WHAT YOU NEED TO DO:
#1 Using the passage on dataflow scheduling, answer the following:
(a) Which key dataflow graph aspects were previously used to generate parameterized schedules?
(b) What does the abbreviation PSDF stand for?
(c) What was assumed to be fixed in the work that did not address parameterized scheduling for scalable topologies?
#2 List everything whose behavior, according to the passage on dataflow scheduling, parameterized dataflow can dynamically reconfigure.

Scheduling is a critical aspect of implementing dataflow graphs (e.g., see [2]). Parameterized schedules have been studied before (e.g., see [3, 4]), and previously, production and consumption rates were key dataflow graph aspects that were used to generate parameterized schedules. Early work on parameterized scheduling for dataflow graphs was done in the context of parameterized dataflow representations. *Parameterized dataflow* is a meta-modeling technique that can be applied to any underlying "base" dataflow model, such as SDF [5], FRDF [6], and CSDF [7], for dynamically reconfiguring the behavior of dataflow actors, edges, subsystems, and graphs

through parameter values [3]. Quasi-static scheduling techniques were developed for parameterized synchronous dataflow (PSDF), which is the integration of the parameterized dataflow meta-model with SDF as the base model [3]. However, in this work, parameterized scheduling for scalable topologies was not addressed — the underlying sets of actors and edges were assumed to be fixed.

PROVIDED DATA:
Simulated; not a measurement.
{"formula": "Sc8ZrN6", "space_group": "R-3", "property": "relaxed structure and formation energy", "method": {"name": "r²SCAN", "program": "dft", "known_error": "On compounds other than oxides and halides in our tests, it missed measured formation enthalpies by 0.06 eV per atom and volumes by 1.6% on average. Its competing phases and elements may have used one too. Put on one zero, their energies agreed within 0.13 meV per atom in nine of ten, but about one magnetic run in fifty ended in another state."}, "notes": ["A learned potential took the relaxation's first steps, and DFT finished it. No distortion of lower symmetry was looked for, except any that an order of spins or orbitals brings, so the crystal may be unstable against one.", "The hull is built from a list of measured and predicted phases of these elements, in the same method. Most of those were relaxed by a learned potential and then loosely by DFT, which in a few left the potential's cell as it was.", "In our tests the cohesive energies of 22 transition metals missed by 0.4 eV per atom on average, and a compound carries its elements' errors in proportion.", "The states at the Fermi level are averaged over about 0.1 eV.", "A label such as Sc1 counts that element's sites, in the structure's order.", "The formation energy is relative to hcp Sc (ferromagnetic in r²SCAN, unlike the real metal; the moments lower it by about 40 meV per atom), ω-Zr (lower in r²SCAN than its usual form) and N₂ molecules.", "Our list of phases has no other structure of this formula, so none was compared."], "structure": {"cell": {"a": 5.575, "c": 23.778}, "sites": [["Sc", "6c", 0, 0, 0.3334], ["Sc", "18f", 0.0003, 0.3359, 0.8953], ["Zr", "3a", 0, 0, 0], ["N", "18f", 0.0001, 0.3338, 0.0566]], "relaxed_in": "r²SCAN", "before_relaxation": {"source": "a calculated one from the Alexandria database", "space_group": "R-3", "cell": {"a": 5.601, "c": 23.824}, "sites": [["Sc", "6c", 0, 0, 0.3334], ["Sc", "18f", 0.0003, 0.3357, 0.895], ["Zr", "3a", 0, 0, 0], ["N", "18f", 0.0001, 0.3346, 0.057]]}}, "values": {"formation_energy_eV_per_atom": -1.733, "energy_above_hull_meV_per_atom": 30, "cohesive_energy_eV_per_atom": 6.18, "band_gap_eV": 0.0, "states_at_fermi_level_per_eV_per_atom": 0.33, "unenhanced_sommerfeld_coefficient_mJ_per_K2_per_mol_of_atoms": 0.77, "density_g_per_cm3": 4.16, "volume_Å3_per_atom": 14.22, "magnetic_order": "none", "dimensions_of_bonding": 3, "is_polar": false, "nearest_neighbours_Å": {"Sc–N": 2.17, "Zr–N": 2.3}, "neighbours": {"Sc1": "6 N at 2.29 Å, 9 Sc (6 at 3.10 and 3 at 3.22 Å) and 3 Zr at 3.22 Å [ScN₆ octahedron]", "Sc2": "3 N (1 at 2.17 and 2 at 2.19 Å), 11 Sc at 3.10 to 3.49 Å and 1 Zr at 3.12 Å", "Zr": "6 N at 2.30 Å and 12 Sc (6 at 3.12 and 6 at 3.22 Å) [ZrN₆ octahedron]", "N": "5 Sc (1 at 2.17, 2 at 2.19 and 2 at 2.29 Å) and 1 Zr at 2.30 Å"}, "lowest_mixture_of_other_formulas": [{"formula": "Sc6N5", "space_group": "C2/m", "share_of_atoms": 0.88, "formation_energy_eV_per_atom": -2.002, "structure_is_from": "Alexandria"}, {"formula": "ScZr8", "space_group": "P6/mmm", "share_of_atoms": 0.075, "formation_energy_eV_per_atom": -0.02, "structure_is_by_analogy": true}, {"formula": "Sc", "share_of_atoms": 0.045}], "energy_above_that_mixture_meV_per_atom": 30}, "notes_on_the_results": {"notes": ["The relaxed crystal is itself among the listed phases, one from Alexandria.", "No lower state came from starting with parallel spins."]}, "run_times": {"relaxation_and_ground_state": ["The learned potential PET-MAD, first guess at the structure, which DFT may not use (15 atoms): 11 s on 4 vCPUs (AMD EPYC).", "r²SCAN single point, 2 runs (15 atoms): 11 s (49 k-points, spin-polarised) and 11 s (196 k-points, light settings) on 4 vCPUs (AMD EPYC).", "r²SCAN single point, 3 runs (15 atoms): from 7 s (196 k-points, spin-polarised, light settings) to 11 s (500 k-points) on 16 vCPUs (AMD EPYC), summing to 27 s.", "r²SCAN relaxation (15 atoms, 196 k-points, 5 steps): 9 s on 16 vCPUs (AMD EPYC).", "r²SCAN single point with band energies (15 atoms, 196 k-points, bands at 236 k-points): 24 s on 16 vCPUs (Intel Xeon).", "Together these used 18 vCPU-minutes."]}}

---

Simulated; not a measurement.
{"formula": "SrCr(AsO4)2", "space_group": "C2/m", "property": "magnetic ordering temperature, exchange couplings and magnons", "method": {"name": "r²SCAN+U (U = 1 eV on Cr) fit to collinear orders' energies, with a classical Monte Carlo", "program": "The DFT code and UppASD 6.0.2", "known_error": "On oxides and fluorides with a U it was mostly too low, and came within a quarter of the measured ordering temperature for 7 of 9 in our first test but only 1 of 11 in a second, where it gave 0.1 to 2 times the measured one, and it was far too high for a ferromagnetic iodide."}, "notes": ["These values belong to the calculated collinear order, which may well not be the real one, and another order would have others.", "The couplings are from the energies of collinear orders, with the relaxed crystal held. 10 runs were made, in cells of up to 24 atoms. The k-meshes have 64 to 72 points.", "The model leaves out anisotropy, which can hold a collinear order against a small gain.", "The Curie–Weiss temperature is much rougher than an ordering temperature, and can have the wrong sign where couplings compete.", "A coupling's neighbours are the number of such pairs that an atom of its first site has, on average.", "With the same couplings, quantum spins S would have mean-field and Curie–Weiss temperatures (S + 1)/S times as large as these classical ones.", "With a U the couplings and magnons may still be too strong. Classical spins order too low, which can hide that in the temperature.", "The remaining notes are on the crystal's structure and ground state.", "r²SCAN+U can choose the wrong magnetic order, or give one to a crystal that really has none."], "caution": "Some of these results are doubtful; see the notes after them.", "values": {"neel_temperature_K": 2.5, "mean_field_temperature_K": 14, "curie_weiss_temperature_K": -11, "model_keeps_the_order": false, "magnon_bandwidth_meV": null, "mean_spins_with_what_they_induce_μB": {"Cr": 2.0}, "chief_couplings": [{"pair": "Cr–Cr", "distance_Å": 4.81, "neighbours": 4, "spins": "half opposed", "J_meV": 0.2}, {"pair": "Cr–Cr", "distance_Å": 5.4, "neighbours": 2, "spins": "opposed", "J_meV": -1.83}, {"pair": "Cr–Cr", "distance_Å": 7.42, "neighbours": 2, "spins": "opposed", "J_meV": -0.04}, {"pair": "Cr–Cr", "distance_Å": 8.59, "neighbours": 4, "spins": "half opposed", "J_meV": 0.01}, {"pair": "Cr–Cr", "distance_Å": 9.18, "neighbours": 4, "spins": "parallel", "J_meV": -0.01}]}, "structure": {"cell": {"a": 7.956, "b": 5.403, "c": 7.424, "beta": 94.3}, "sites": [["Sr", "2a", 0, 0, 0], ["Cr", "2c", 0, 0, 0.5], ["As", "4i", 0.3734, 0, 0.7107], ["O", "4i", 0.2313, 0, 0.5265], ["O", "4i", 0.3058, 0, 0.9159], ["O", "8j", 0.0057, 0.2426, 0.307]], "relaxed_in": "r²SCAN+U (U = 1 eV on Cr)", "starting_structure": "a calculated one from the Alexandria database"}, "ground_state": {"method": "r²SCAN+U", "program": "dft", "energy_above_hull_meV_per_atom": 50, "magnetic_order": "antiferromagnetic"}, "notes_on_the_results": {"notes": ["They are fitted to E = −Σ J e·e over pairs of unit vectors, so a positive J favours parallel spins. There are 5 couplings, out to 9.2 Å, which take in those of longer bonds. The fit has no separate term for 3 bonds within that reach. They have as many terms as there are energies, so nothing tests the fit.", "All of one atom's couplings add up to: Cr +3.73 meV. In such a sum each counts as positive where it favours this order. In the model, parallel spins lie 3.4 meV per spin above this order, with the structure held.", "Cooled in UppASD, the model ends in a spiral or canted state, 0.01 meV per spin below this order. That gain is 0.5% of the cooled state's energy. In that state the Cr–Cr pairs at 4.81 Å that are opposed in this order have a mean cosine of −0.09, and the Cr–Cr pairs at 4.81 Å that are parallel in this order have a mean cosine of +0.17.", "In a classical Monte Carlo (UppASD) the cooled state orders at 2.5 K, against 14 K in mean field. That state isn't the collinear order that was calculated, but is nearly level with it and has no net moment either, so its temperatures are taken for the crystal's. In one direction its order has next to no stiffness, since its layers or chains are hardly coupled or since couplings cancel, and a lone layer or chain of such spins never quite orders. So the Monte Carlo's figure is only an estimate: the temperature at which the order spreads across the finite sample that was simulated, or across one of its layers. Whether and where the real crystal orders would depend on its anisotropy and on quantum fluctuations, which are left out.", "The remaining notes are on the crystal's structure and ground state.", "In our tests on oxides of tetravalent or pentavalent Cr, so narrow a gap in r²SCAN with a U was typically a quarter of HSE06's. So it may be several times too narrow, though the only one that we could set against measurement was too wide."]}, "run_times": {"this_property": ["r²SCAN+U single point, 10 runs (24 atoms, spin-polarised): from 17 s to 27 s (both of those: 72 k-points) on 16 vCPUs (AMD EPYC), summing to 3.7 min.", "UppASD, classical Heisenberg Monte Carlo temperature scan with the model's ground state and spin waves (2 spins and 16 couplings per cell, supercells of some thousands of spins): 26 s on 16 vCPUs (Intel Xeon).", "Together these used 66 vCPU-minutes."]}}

ANSWERS FOR THE EXERCISE:
#1
(a) Production and consumption rates
(b) Parameterized synchronous dataflow
(c) The underlying sets of actors and edges

#2
- Dataflow actors
- Edges
- Subsystems
- Graphs